Reformation and Religious Toleration; Early Modern Political Thought and Intellectual History; State Theory and Colonialism; Early Modern Ireland & England, New England and the Palatinate in the Holy Roman Empire; Reformation Historiography.
Currently, I am a Fellow-in-Residence in Early Modern History at the Lichtenberg-Kolleg. Prior to this I was an Assistant Professor at Durham University (2016-17) and a Lecturer in Early Modern History at Lancaster University (2015-16). I have also held a Junior Research Fellowship at the Lichtenberg-Kolleg (2014-15) and a Government of Ireland Fellowship at University College Cork (2011-2013).
My research explores the relationship between reformation thought and ideas of ‘state’, ‘commonwealth’, ‘liberty’ and ‘free will’. I am primarily concerned with the way in which the problem of a sinful humanity reshaped early modern political vocabulary; and my research explores the manner in which different groups of Calvinists (or reformed protestants) responded to this problem in Ireland, New England and the Palatinate in the Holy Roman Empire from the late sixteenth into the first half of the seventeenth century.
Here the question of original sin, I would suggest, tends to be sidestepped in scholarly discussions, because of the emphasis placed on reason and natural law. The failure of different evangelical agendas, however, left reformed protestants facing a humanity, whose will, according to reformed theology, remained bound in sin in the absence of God’s saving grace. How then could reformed protestants talk constructively about civil society? For example, what did it mean to talk of liberty, if this no longer meant the freedom to act for God, but entailed the freedom to act on basis of an individual and self-interested will?

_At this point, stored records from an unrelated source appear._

At the r²SCAN+rVV10 with HSE06 band edges level, the cubic zinc sulfide (110)/monoclinic hafnium triselenide (001) heterointerface shows a valence offset (film less substrate) of -0.410 eV and a conduction offset (film less substrate) of 2.17 eV.
At the r²SCAN+rVV10 with HSE06 band edges level, the B1 magnesium oxide (100)/cubic YNiBi(110) heterointerface, lattice match 2 shows a valence offset (film less substrate) of -3.92 eV and a conduction offset (film less substrate) of 2.55 eV.
According to r²SCAN+rVV10 with HSE06 band edges, the trigonal calcium magnesium nitride (0001)/cubic strontium sulfide (100) heterointerface has a valence offset (film less substrate) of 1.73 eV and a conduction offset (film less substrate) of 1.62 eV.
At the r²SCAN+rVV10 with HSE06 band edges level, Fm-3m LiCl(100) on I-42d AgAlTe2(103) shows a valence offset (film less substrate) of -2.80 eV and a conduction offset (film less substrate) of 3.13 eV.
At the r²SCAN+rVV10 with HSE06 band edges level, the tetragonal tin dioxide (100)/cubic strontium telluride (100) heterointerface shows a valence offset (film less substrate) of -2.71 eV and a conduction offset (film less substrate) of -2.05 eV.
At the r²SCAN+rVV10 with HSE06 band edges level, the silica(001) [P4_12_12]/cubic calcium telluride (100) heterointerface shows a valence offset (film less substrate) of -4.50 eV and a conduction offset (film less substrate) of 1.03 eV.
At the r²SCAN+rVV10 with HSE06 band edges level, P42/mnm TiO2(100) on P21/c ZrO2(110) shows a valence offset (film less substrate) of -0.188 eV and a conduction offset (film less substrate) of -2.01 eV.
According to r²SCAN+rVV10 with HSE06 band edges, the cubic magnesium aluminate (110)/cubic strontium titanate (110) heterointerface has a valence offset (film less substrate) of -0.439 eV and a conduction offset (film less substrate) of 3.50 eV.
At the r²SCAN+rVV10 with HSE06 band edges level, the cubic strontium selenide (100)/orthorhombic GeAsSe(001) heterointerface shows a valence offset (film less substrate) of 0.618 eV and a conduction offset (film less substrate) of 1.28 eV.
At the r²SCAN+rVV10 with HSE06 band edges level, the cubic sodium bromide (110)/hexagonal zinc sulfide (10-10) [4H polytype] heterointerface shows a valence offset (film less substrate) of -1.13 eV and a conduction offset (film less substrate) of 0.769 eV.
At the r²SCAN+rVV10 with HSE06 band edges level, Fm-3m NaI(110) on Cmc21 HfGeTe4(010) shows a valence offset (film less substrate) of -1.58 eV and a conduction offset (film less substrate) of 2.23 eV.
According to r²SCAN+rVV10 with HSE06 band edges, the cubic xenon(111)/hexagonal cadmium selenide (0001)A heterointerface has a valence offset (film less substrate) of -2.41 eV and a conduction offset (film less substrate) of 3.10 eV.
According to r²SCAN+rVV10 with HSE06 band edges, the cubic silver chloride (100)/monoclinic InGa3N4(010) [wurtzite (11-20)] heterointerface has a valence offset (film less substrate) of -0.396 eV and a conduction offset (film less substrate) of -0.225 eV.
At the r²SCAN+rVV10 with HSE06 band edges level, the trigonal silica(10-10)/t-HfO2(100) heterointerface shows a valence offset (film less substrate) of -0.278 eV and a conduction offset (film less substrate) of 1.28 eV.
According to r²SCAN+rVV10 with HSE06 band edges, the tetragonal zinc cyanamide (110)/orthorhombic cobalt sulfarsenide (120) heterointerface has a valence offset (film less substrate) of -0.826 eV and a conduction offset (film less substrate) of 2.31 eV.
At the r²SCAN+rVV10 with HSE06 band edges level, the orthorhombic silver selenate (011)/tetragonal strontium disulfide (112) heterointerface shows a valence offset (film less substrate) of -1.56 eV and a conduction offset (film less substrate) of -1.91 eV.
According to r²SCAN+rVV10 with HSE06 band edges, the hexagonal magnesium telluride (10-10)/orthorhombic Cu3AsS4(010) heterointerface has a valence offset (film less substrate) of -0.661 eV and a conduction offset (film less substrate) of 1.48 eV.
According to r²SCAN+rVV10 with HSE06 band edges, the hexagonal molybdenum diselenide (0001)/palmierite-type barium orthovanadate (0001) heterointerface has a valence offset (film less substrate) of 0.486 eV and a conduction offset (film less substrate) of -3.45 eV.
According to r²SCAN+rVV10 with HSE06 band edges, R-3m NaHoS2(10-14) on Aem2 Bi2TeO5(100) (remark: 4f levels left out) has a valence offset (film less substrate) of 0.883 eV and a conduction offset (film less substrate) of 0.907 eV.
According to r²SCAN+rVV10 with HSE06 band edges, the cubic zinc selenide (111)A/rhombohedral bismuth selenide (0001) heterointerface has a valence offset (film less substrate) of 0.672 eV and a conduction offset (film less substrate) of 2.79 eV.
According to r²SCAN+rVV10 with HSE06 band edges, Fm-3m SrF2(111) on P4/nmm LaOBr(001) has a valence offset (film less substrate) of -1.82 eV and a conduction offset (film less substrate) of 2.23 eV.
According to r²SCAN+rVV10 with HSE06 band edges, R-3 CaSnO3(0001) on P63/mmc GaS(0001) has a valence offset (film less substrate) of 0.609 eV and a conduction offset (film less substrate) of 3.14 eV.
According to r²SCAN+rVV10 with HSE06 band edges, the tetragonal magnesium fluoride (100)/cubic MgSe2(100) heterointerface has a valence offset (film less substrate) of -5.78 eV and a conduction offset (film less substrate) of 1.19 eV.
At the r²SCAN+rVV10 with HSE06 band edges level, Pnma GeS(100) on R-3m Sb2Te3(0001) shows a valence offset (film less substrate) of -0.323 eV and a conduction offset (film less substrate) of 1.15 eV.
According to r²SCAN+rVV10 with HSE06 band edges, the cubic aluminum arsenide (100)/cubic zinc selenide (100) heterointerface, lattice match 2 has a valence offset (film less substrate) of 0.123 eV and a conduction offset (film less substrate) of -0.239 eV. Experimentally, the interface of ZnSe with AlAs has a valence band offset of 0.4 eV (AlAs's edge is the higher).
According to r²SCAN+rVV10 with HSE06 band edges, the trigonal magnesium chloride (0001)/B3 aluminum antimonide (100) heterointerface, lattice match 2 has a valence offset (film less substrate) of -4.02 eV and a conduction offset (film less substrate) of 1.42 eV.
At the r²SCAN+rVV10 with HSE06 band edges level, the cubic perovskite rubidium calcium fluoride (100)/orthorhombic perovskite barium titanate (100) heterointerface shows a valence offset (film less substrate) of -2.41 eV and a conduction offset (film less substrate) of 2.79 eV.
At the r²SCAN+rVV10 with HSE06 band edges level, F-43m BN(110) on Ia-3 Y2O3(110) shows a valence offset (film less substrate) of 1.14 eV and a conduction offset (film less substrate) of 1.25 eV.
At the r²SCAN+rVV10 with HSE06 band edges level, the cubic cesium fluoride (100)/orthorhombic Na3AgO2(110) heterointerface shows a valence offset (film less substrate) of -4.77 eV and a conduction offset (film less substrate) of 0.277 eV.
At the r²SCAN+rVV10 with HSE06 band edges level, the cubic lithium bromide (100)/cubic SiGe(110) heterointerface shows a valence offset (film less substrate) of -3.10 eV and a conduction offset (film less substrate) of 2.02 eV.
At the r²SCAN+rVV10 with HSE06 band edges level, the trigonal beryllium fluoride (10-11)/cubic strontium fluoride (110) heterointerface shows a valence offset (film less substrate) of -2.90 eV and a conduction offset (film less substrate) of -0.902 eV.
At the r²SCAN+rVV10 with HSE06 band edges level, the B1 magnesium oxide (100)/cubic indium phosphide (100) heterointerface shows a valence offset (film less substrate) of -2.34 eV and a conduction offset (film less substrate) of 2.97 eV.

In examining such problems, my work makes use of comparative geographical and linguistic contexts in order to compare the manner in which the use of political vocabulary changed according to different godly contexts. It is hoped that this will allow the different presuppositions, concerning the nature of humanity, which rest below vocabulary use, to be more fully interrogated.
This project forms the basis of a monograph, provisionally entitled Sin and Civil Society: the absence of redemption in Early Modern British and European protestant thought. This follows on from my first monograph Calvinism, Reform and the Absolutist State in Elizabethan Ireland (2015; paperback 2017).

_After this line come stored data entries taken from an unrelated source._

transition-state theory on r2SCAN+rVV10 gives one H2 molecule in MgSiO3 glass (bottleneck of one cell, ring = 1 Mg + 4 Si + 5 O, d(bottleneck center–nearest atom) = 1.74 Å in the unperturbed host, guest–host d_min = 2.10 Å for H···O) (remark: not checked against measurements; a learned potential made the glass; uncertain by an order of magnitude or more; a real film may be far more permeable) a common logarithm of that cell's permeation coefficient in mol/(m s Pa) for a dilute gas at 25 °C of -38.1, a common logarithm of that cell's permeation coefficient in mol/(m s Pa) for a dilute gas at 200 °C of -29.1, a common logarithm of that cell's permeation coefficient in mol/(m s Pa) for a dilute gas at 400 °C of -24.5 and a common logarithm of that cell's permeation coefficient in mol/(m s Pa) for a dilute gas at 900 °C of -19.8.
transition-state theory on r2SCAN+rVV10 predicts that one NH3 molecule in porous carbon-doped oxide (SiCOH) with a methyl-to-silicon ratio of 2:3 (Si27C18O45H54 supercell) (bottleneck geometry for a single cell: centre to nearest atom of the empty glass 1.95 Å, shortest guest–glass separation H···H 2.35 Å) (remark: not checked against measurements; the glass is a bond-switching model; what the saddle joins is unconfirmed; one of the path's saddles is unconfirmed, so the barrier may be too low; a lower path may be missing; uncertain by an order of magnitude or more; a real film may be far more permeable) has a common logarithm of that cell's permeation coefficient in mol/(m s Pa) for a dilute gas at 25 °C of -11.8, a common logarithm of that cell's permeation coefficient in mol/(m s Pa) for a dilute gas at 200 °C of -12.4 and a common logarithm of that cell's permeation coefficient in mol/(m s Pa) for a dilute gas at 400 °C of -12.6.
transition-state theory on r2SCAN+rVV10 predicts that one N2 molecule in densified non-crystalline SiO2 (in the ring of 8 Si and 8 O forming one cell's limiting constriction, whose centre lies 1.95 Å from the nearest atom of the undistorted network, shortest contact 2.39 Å for N···O) (remark: not checked against measurements; the glass is a bond-switching model; uncertain by an order of magnitude or more; a real film may be far more permeable) has a common logarithm of that cell's permeation coefficient in mol/(m s Pa) for a dilute gas at 25 °C of -37.8, a common logarithm of that cell's permeation coefficient in mol/(m s Pa) for a dilute gas at 200 °C of -29.5, a common logarithm of that cell's permeation coefficient in mol/(m s Pa) for a dilute gas at 400 °C of -25.2 and a common logarithm of that cell's permeation coefficient in mol/(m s Pa) for a dilute gas at 900 °C of -20.7.
transition-state theory on r2SCAN+rVV10 predicts that one NO molecule in fluorinated silicate glass (SiOF) containing 7 at.% F (Si36F8O68 cell) (diffusion bottleneck in one simulation cell, ring of 9 Si + 9 O, center 1.58 Å from the nearest unperturbed host atom, closest contact d(N–F) = 2.38 Å) (remark: not checked against measurements; the glass is a bond-switching model; the search can miss sites where the gas takes an electron or reacts; a lower path may be missing; uncertain by an order of magnitude or more; a real film may be far more permeable) has a common logarithm of that cell's permeation coefficient in mol/(m s Pa) for a dilute gas at 25 °C of -26.4, a common logarithm of that cell's permeation coefficient in mol/(m s Pa) for a dilute gas at 200 °C of -22.4, a common logarithm of that cell's permeation coefficient in mol/(m s Pa) for a dilute gas at 400 °C of -20.3 and a common logarithm of that cell's permeation coefficient in mol/(m s Pa) for a dilute gas at 900 °C of -18.0.
transition-state theory on r2SCAN+rVV10 predicts that one triplet O2 molecule in hydrogenated amorphous carbon (a-C:H) with 36% H (modelled as C96H54) (at one cell's bottleneck, centred 1.8 Å from the nearest atom of the undisturbed glass, closest contact O to H 1.86 Å) (remark: not checked against measurements; the glass is a bond-switching model; the search can miss sites where the gas takes an electron or reacts; may hold only below about 10^5 Pa; another electronic state may be lower; a lower path may be missing; uncertain by an order of magnitude or more; a real film may be far more permeable) has a common logarithm of that cell's permeation coefficient in mol/(m s Pa) for a dilute gas at 25 °C of -29.6.
transition-state theory on PBE0-D3(BJ) on r2SCAN+rVV10 geometries predicts that one NH3 molecule in amorphous SiO2 with one OH group per six Si atoms (Si36O75H6 model) (remark: not checked against measurements; the glass is a bond-switching model; may hold only below about 10^-1 Pa; uncertain by an order of magnitude or more; a real film may be far more permeable; in some cells what the saddle joins is unconfirmed, or the barrier is only a lower bound for its path, or a lower path may be missing, or one of the path's saddles is unconfirmed, so the barrier may be too low) has a log10 P (P in mol m⁻¹ s⁻¹ Pa⁻¹, dilute gas, 25 °C, median of 5 cells) of -22.5.
transition-state theory on r2SCAN+rVV10 gives one CH4 molecule in non-crystalline SiOCN with 11 atom % H (represented by Si40O40N18C10H14) (bottleneck of one cell, ring = 7 Si + 2 N + 5 O, d(bottleneck center–nearest atom) = 1.83 Å in the unperturbed host, guest–host d_min = 1.96 Å for H···O) (remark: not checked against measurements; the glass is a bond-switching model; may hold only below about 10^5 Pa; uncertain by an order of magnitude or more; a real film may be far more permeable) a common logarithm of that cell's permeation coefficient in mol/(m s Pa) for a dilute gas at 25 °C of -68.7.
transition-state theory on r2SCAN on r2SCAN+rVV10 geometries gives one N2 molecule in borophosphosilicate glass with three B and two P to 14 Si (modelled as Si28B6P4O75) (remark: not checked against measurements; the glass is a bond-switching model; uncertain by an order of magnitude or more; a real film may be far more permeable) a log10 P (P in mol m⁻¹ s⁻¹ Pa⁻¹, dilute gas, 25 °C, median of 5 cells) of -36.0, a log10 P (P in mol m⁻¹ s⁻¹ Pa⁻¹, dilute gas, 200 °C, median of 5 cells) of -28.2, a log10 P (P in mol m⁻¹ s⁻¹ Pa⁻¹, dilute gas, 400 °C, median of 5 cells) of -24.2 and a log10 P (P in mol m⁻¹ s⁻¹ Pa⁻¹, dilute gas, 900 °C, median of 5 cells) of -20.0.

Furthermore, I have a second research interest in how History is written; and in particular the manner in which the explanatory apparatus of Reformation Historiography differs in the German and English languages and how this connects with the manner in which early modern theology was translated into the respective vernaculars.
- Calvinism, Reform and the Absolutist State in Elizabethan Ireland (London: Pickering and Chatto, 2015) re-issued in paperback (London: Routledge, 2017), 219p.

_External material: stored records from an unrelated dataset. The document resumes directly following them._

Calculated properties

At the DFT-r2SCAN level, HfZr in P-6m2 (-4.5% (0001) biaxial strain, out-of-plane dimension fixed) (remark: without LO-TO splitting) shows a maximum zone-center phonon frequency (no LO-TO splitting) of 154 cm⁻¹.
According to DFT (LDA), anti-Ruddlesden-Popper Ca4Sb2O has a c33 of 104.1 GPa, a c44 of 31.62 GPa, a Poisson's ratio (Voigt–Reuss–Hill average) of 0.221, a polycrystalline longitudinal sound velocity of 5.118 km s⁻¹, a S-wave velocity of the polycrystalline material of 3.063 km s⁻¹ and a ΘD (elastic) of 349.5 K.
At the PET-OMat-S (machine-learned potential) level, TiPt2NiSi4 in Pm (remark: without LO-TO splitting) shows a maximum zone-center phonon frequency (no LO-TO splitting) of 400 cm⁻¹.
According to DFT-PBE, Fe5Pt3Ni2 in P2/m has a density of states within about 0.2 eV of the Fermi energy of 0.597 states/eV per atom, a spin polarization around the Fermi energy of -30.67 % and a largest local spin magnetic moment μ_spin of 2.718 μ_B.
According to rigid-ion Morse (force field), MgZnO2 in P1 (Cm order with 58% unlike pairs) has an average volume per atom of 11.8 Å³/atom.
According to revPBE+D3(BJ), Al3AsSb2 in Imm2 has an effective mass of electrons of 0.36 m0.
At the DFT-r2SCAN level, Cs2PbSe3 in C2/m (remark: doubtful) shows a directionally averaged hole effective mass (harmonic mean) of 0.651 m0.
Measurements on PtSb2 (Pa-3) find a formation enthalpy of -161 kJ/mol (at 298 K, by direct synthesis calorimetry). At the optB86b-vdW level, platinum diantimonide (PtSb2) in P-3m1 (remark: doubtful: it includes the strain energy of another functional's geometry) shows a formation energy from the elements of -0.31 eV/atom.
According to DFT-r2SCAN, BaSrZr2O6 in Amm2 has an average volume per atom of 14.6 Å³/atom.
At the PET-OMat-S (machine-learned potential) level, CaZrNi10 in P6/mmm (remark: without LO-TO splitting) shows a maximum zone-center phonon frequency (no LO-TO splitting) of 367 cm⁻¹.
At the GFN1-xTB (tight binding) level, Si5C3Ge2 in R3m (at 10 GPa) shows an average volume per atom of 14.5 Å³/atom.
According to DFT-r2SCAN, Zr2PtNi in P4/mmm has a density of states within about 0.2 eV of the Fermi energy of 1.038 states/eV per atom and a Fermi velocity averaged over the Fermi surface of 4.213 10⁵ m/s.
At the PET-OMat-S+D3(BJ) (machine-learned potential) level, InGaTe2 in P-3m1 shows an average volume per atom of 32.5 Å³/atom.
According to PBE+U, Ag2CrGeO5 in P4/nmm has a net magnetic moment μ of 0.22 μ_B/atom.
As measured, unstrained BAs (zinc blende, F-43m) has a highest zone-centre phonon of 698 cm⁻¹ (single crystal, 294 K, Raman spectroscopy). According to r2SCAN+rVV10, BAs in P63/mmc (-1.5% biaxial strain in the (0001) plane) (remark: without LO-TO splitting) has a maximum zone-center phonon frequency (no LO-TO splitting) of 889 cm⁻¹.
As measured, Pb0.8Sn0.2S (alloy, Pnma) has a band gap of 1.22 eV (295 K, diffuse reflectance). At the DFT-HSE06 level, Pb4SnS5 in I4/mmm shows a calculated Eg of 0.37 eV.
According to DFT-PBE, SrAl2ZrO6 in R32 (at 12 GPa) has an effective mass of electrons of 1.42 m0.
According to DFT-PBE, MnFeNi6 in P4/mmm (+1% (001) biaxial strain, out-of-plane dimension fixed) has a net magnetic moment μ of 1.25 μ_B/atom.
At the DFT (LDA) level, Al2Sc4InGaN8 in Cmmm (remark: doubtful: it includes the strain energy of another functional's geometry) shows a formation energy from the elements of -1.47 eV/atom.
At the PET-OMAD-S (machine-learned potential) level, GaAl in R-3m (-2% equibiaxial strain in (0001)) shows a wavenumber of the lowest-lying optical phonon at the Brillouin zone centre (negative if imaginary) of 82.19 cm⁻¹.
According to DFT (LDA), Sn2NCl in R-3m has a c13 of 63.37 GPa, a c33 of 159.7 GPa, a c44 of 28.74 GPa, a Poisson's ratio (Voigt–Reuss–Hill average) of 0.360, a polycrystalline longitudinal sound velocity of 3.937 km s⁻¹ and a S-wave velocity of the polycrystalline material of 1.841 km s⁻¹.
At the DFT-PBE level, a free-standing 2D crystal of As2SeS2 shows an electron affinity χ of 3.72 eV.
According to DFT (LDA), SnSi4C5 in R3m (+2% equibiaxial strain in (10-10)) has a c lattice constant of 39.73 Å, a ρ of 4.164 g/cc, an average nearest-neighbor distance ⟨dNN⟩ of 1.915 Å, a minimum first-shell distance around Sn of 2.060 Å, a maximum first-shell bond length around tin of 2.223 Å and a strain along the (10-10) plane normal of -0.777 %.
According to DFT-PBE, Zr6SiGeO16 in C2 has an effective mass of electrons of 1.60 m0.
At the PBE+U level, NaTlMnO2 in P21/c shows a net magnetic moment μ of 0.00 μ_B/atom.
At the MACE-MPA-0 (machine-learned potential) level, Pb2TiSnO6 in Pmm2 (remark: without LO-TO splitting) shows a maximum zone-center phonon frequency (no LO-TO splitting) of 680 cm⁻¹.
According to DFT-r2SCAN, Ba4Ti2PtO10 in Cmce has a calculated smallest valence-to-conduction band gap at the same k-point of 2.432 eV.
According to CHGNet 0.3.0 (machine-learned potential), Ga2Al3As5 in I-4m2 (-0.8% equibiaxial strain in (001)) has an E(ε) − E(0) of 0.217 meV/atom and an average of the two in-plane principal stresses (tension taken as positive) of -0.164 GPa.
According to PBE+U, CsTl2FeF6 in Fm-3m has a formation energy from the elements of -2.45 eV/atom.
At the DFT-PBE level, HZO (HfZrO4) in I41/a (shear strain of +1.5% between the [110] and [001] directions) shows an average nearest-neighbor distance ⟨dNN⟩ of 2.065 Å, a minimum first-shell distance around Hf of 2.089 Å and a maximum first-shell bond length around hafnium of 2.096 Å.
In experiments on InTe (Fm-3m), the volume is 29.22 Å³/atom (diffraction). According to PET-OMAD-S+D3(BJ) (machine-learned potential), indium monotelluride (InTe) in C2/m has an average volume per atom of 27.8 Å³/atom.
When RbCl (Fm-3m) is measured, the band gap is 8.2 eV (NaCl type). At the rSCAN level, B1 rubidium chloride shows a calculated Eg of 5.39 eV.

- ‘The Emergence of the State in Elizabethan Ireland and England, ca 1575–99’, Sixteenth Century Journal 45:3 (2014), pp. 659–82.
- ‘An Irish Perspective on Elizabeth’s Religion: Reformation Thought and Henry Sidney’s Irish Deputyship, c. 1560 to 1580’, in Brendan Kane and Valerie McGowan-Doyle, eds., Elizabeth I and Ireland(Cambridge: CUP, 2014), pp. 142–62.
- ‘Reformed Protestantism and the Government of Ireland, c. 1565 to 1580: the Lord Deputyships of Henry Sidney and Arthur Grey’, Sidney Journal, 29: 1&2 (2011), pp. 71-104.